Solitary movement through a hauntological palimpsest

Aloy moves alone through her world. Geralt in the Witcher series is constantly bounded and motivated by his social relations and obligations, despite his fundamentally ronin status; in contrast, although the protagonist of Horizon Zero Dawn is provided by her back-story with a social context that explains who she is and why, the earliest stages of the narrative excise her of all social obligations and close relationships. It is to the credit of the writers that they take the time to show how this is socially possible, within the customs of her tribe, but this liberty accorded to Aloy is clearly a pretext for the player’s freedom within the game’s beautifully realised open world. Also in contrast to the Witcher games, side quests lack narrative complexity, and almost every secondary character is lacking in depth. Even the Witcher’s over-sexualised female companions, placed at the erotic convenience of both character and (implicitly male) player, are much more convincingly drawn characters, with the semblance of their own lives and motivations, but in Horizon Zero Dawn the only character that really gets to sing her song is Aloy.

Lucky then, that it is a song worth singing. Her courage, compassion and intelligence will capture the hearts of most players before they’ve known her for an hour, even if, unlike me, they do not have a daughter of roughly Aloy’s age. Although the writers must clearly be given their due for the way in which Aloy responds to her experiences and environment, there is little development in her character from beginning to end of the tale, and the majority of the credit for her striking charisma belongs to the voice acting of Ashly Burch. Burch is known as a specialist in voice acting for games, although I’m only familiar with one of her other roles; in Horizon Zero Dawn she speaks with the same kind of quiet precision deployed by Mark Rylance in his portrayal of Thomas Cromwell in Wolf Hall (and memorably satirised by Ben Miller in S3:E3 of Upstart Crow). This proves a very apt match for Aloy’s character traits, which include an unshakeable ability to focus, relentless determination, icy unflappability, and razor-sharp mental and physical capacities. Despite her seeming perfection, or perhaps because of it, the player still feels her vulnerability in the face of circumstances that are both global and apocalyptic in scope, and it is her mourning for the destructive loss of the world that was (our world, that is to say) that gives the game its narrative heart.

Horizon Zero Dawn is set roughly a thousand years in the future, in a world populated by tribal peoples who know nothing of our times. They have some technical capacities, based around the scavenging of ancient or discarded technology, but live for the most part somewhere between the neolithic and the medieval, in terms of both material and social culture. They share the world with a curiously reduced palette of land vertebrates, and a large number of advanced robots of mysterious origin, which fill the ecological niches that, in our age, belong to the larger animals. These robots are routinely hunted for the parts and materials which can be scavenged from them, although some are so large and so well equipped with military equipment that hunting them is rarely practical for those less remarkably skilled than Aloy. Finding out how this state of affairs came about, and preventing it from becoming precipitately worse, becomes Aloy’s goal, by way of investigating her own mysterious origins.

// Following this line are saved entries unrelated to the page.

DFT results

| compound | symmetry | theory | result |
|---|---|---|---|
| Hf3N | R-3c, rhombohedral | r2SCAN | imaginary dielectric function ε_2 (interband only) at 0.5 eV 23; imaginary dielectric function ε_2 (interband only) at 0.75 eV 25; imaginary dielectric function ε_2 (interband only) at 1 eV 23; imaginary dielectric function ε_2 (interband only) at 1.25 eV 23; imaginary dielectric function ε_2 (interband only) at 1.5 eV 25; imaginary dielectric function ε_2 (interband only) at 2 eV 18 |
| KNaY2F8 | Pmmm, orthorhombic | r2SCAN | DOS effective mass m_d* of the conduction band 0.68 m0; N_C (300 K) 1.4e+19 per cm³; energy difference between the first and second conduction bands 0.25 eV; hole mass 3.2 m0; density of states effective mass of holes 4.4 m0; N_v at 300 K 2.3e+20 per cm³ |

At the DFT-r2SCAN level, ScTaB$_{4}$ (P6/mmm, No. 191) shows a ρλ along the worst axis of 29.7 ×10⁻¹⁶ Ω m².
{"compound": "Mg2Cd2SeTe3", "space_group": "Fmm2", "method": "PET-OMAD-S+D3(BJ) (machine-learned potential)", "polycrystalline shear modulus in the Voigt-Reuss-Hill approximation [GPa]": 10.95, "Hill-averaged Young's modulus [GPa]": 30.31, "νH": 0.384, "speed of sound (longitudinal, polycrystalline) [km s⁻¹]": 3.421, "transverse sound velocity vt of the polycrystalline aggregate [km s⁻¹]": 1.487, "Debye temperature from elastic constants [K]": 159.5}
{"compound": "NbP (niobium phosphide)", "space_group": "Fm-3m", "method": "LDA", "DOS within ~0.2 eV of EF [states/eV per atom]": 0.702, "average electron speed at the Fermi level [10⁵ m/s]": 6.928}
compound; symmetry; method; result
hexagonal Co4Ni3Cu; P-6m2; r2SCAN; "largest atom-resolved magnetic moment 2.01 μ_B; μ_0M_s 1.29 T; abs(P(EF)) 66 %; energy gain of the FM state over the most stable alternative spin configuration 101 meV per magnetic atom"
NaBa2CoN2; P42/mnm; r2SCAN; "largest atom-resolved magnetic moment 1.61 μ_B; μ_0M_s 0.18 T; energy gain of the FM state over the most stable alternative spin configuration 2 meV per magnetic atom"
Formula, Symmetry, System, Functional, Result
lanthanum zirconium nitride (LaZr₂N₃), P3̄m1, -, r2SCAN meta-GGA, modulus of elasticity in shear 138 GPa; Young's modulus (Y) 337 GPa
Th₅Be₄Ga₂Ge₂Si₃, P3m1, (0001) surface, r2SCAN meta-GGA, specific surface energy 0.60 J/m2
MnIn₁₆GeAs₆Se₃₆, P1, -, r2SCAN+rVV10, calculated energy band gap 0.62 eV
mercury beryllium telluride (HgBe₇Te₈), Pm, -, r2SCAN+rVV10, mean atomic volume 23.9 Å³ per atom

It is this hunting of the machines that gives the game its heart as a game, and which makes it as compelling as the Witcher, which is far more engaging on a narrative level, but which can be played with little more than ham-fisted button-mashing (on the difficulty levels I tend to choose in my dotage, at any rate). Each machine must be hunted in the correct way, with the correct weapons, although it should also be said that there are usually several correct ways to complete any gameplay objective. I have to admit that I usually play for the story, in this kind of visually accomplished AAA game, but with HZD the gameplay grabbed me and didn’t release me until long after I had completed the narrative. That this nuanced and multi-levelled hunting and combat takes place against the backdrop of a beautifully rendered version of what our material culture might look like after a millennium of total neglect gives HZD its peculiar and engaging affective character, a kind of kinetic melancholy.

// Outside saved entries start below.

Simulation summary

Compound  Space group  Theory  Lowest ω$_{opt}$(Γ) (< 0 if imaginary) [cm⁻¹]
NbPt2Al3  Pmc21  DFT-PBE  37.82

Si5GeN8 (space group Pm), O substituting for N (site 5 of 8), 1 in 16 by PBE+D3 (remark: doubtful: it includes the strain energy of another functional's geometry) -> substitution energy E_sub 1.06 eV
WMoSTe3 (space group P3m1), Bi substituting for Te (site 1 of 3), 1 in 12 by MACE-MPA-0 (machine-learned potential) (remark: doubtful: it includes the strain energy of another functional's geometry) -> substitution energy E_sub 1.00 eV
Hf2TaSe6 (space group P-3m1), Sb substituting for Se (site 2 of 3), 1 in 24 by PET-MAD-S 1.6 (machine-learned potential) (remark: doubtful: it includes the strain energy of another functional's geometry) -> substitution energy E_sub 1.70 eV
rock-salt ZrN (space group Fm-3m, No. 225), As_{N}, 1 out of 16 by PET-OMat-S (machine-learned potential) -> substitution energy E_sub 4.51 eV
monoclinic InAl2P3 (space group Cm, No. 8), Sn_{In} (site 2 of 2), 1 out of 6 by PBEsol (remark: doubtful) -> substitution energy E_sub 1.06 eV
tetragonal LuNiBi (space group I-4m2, No. 119), Si_{Bi}, -1% biaxial strain in the (001) plane, 1/8 doping by PET-OMAD-S (machine-learned potential) -> substitution energy E_sub -0.12 eV
GaSe, I_{Se} in a sheet, 1 out of 18 by r²SCAN (remark: doubtful) -> substitution energy E_sub 2.08 eV
hexagonal NbWSe2Te2 (space group P-6m2, No. 187), In_{W}, 1 out of 4 by PET-OMAD-S (machine-learned potential) (remark: doubtful: it includes the strain energy of another functional's geometry) -> substitution energy E_sub 2.33 eV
Simulation summary

Q: What does DFT-PBEsol give for the (11-20) surface of Sr2Zn2GeSn (P-6m2) (8.9 Å film)?
A: The γ_surf is 0.90 J/m2.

As the big secrets of the backstory are revealed we are drawn deeper into the narrative, whose most compelling elements turn out to be the fragmentary lives preserved from earlier times in the media snippets that are scattered throughout the world. Aloy has a mission, in terms of responding urgently to events that are emergent in her own time, but her progress through the world is as driven by curiosity as much as anything else, and by a need to recover lost lives from their documentary traces. The past exists liminally in HZD, poised between presence and absence, as in Jacques Derrida’s concept of ‘hauntology’. In fact, it sometimes feels as though W.G. Sebald had written a Tomb Raider game, its protagonist pursuing not treasure or power, but an ineffable palimpsest of forgotten lives. Although HZD does not really stand up to its competition in terms of characterisation and interpersonal drama, this combination of uniquely compelling gameplay, and a pensive, hauntological fascination with the frailty of memory, both crystallised through the person of its precisely delineated protagonist, makes the game, for me, one of the AAA genre’s most complex and moving works of art.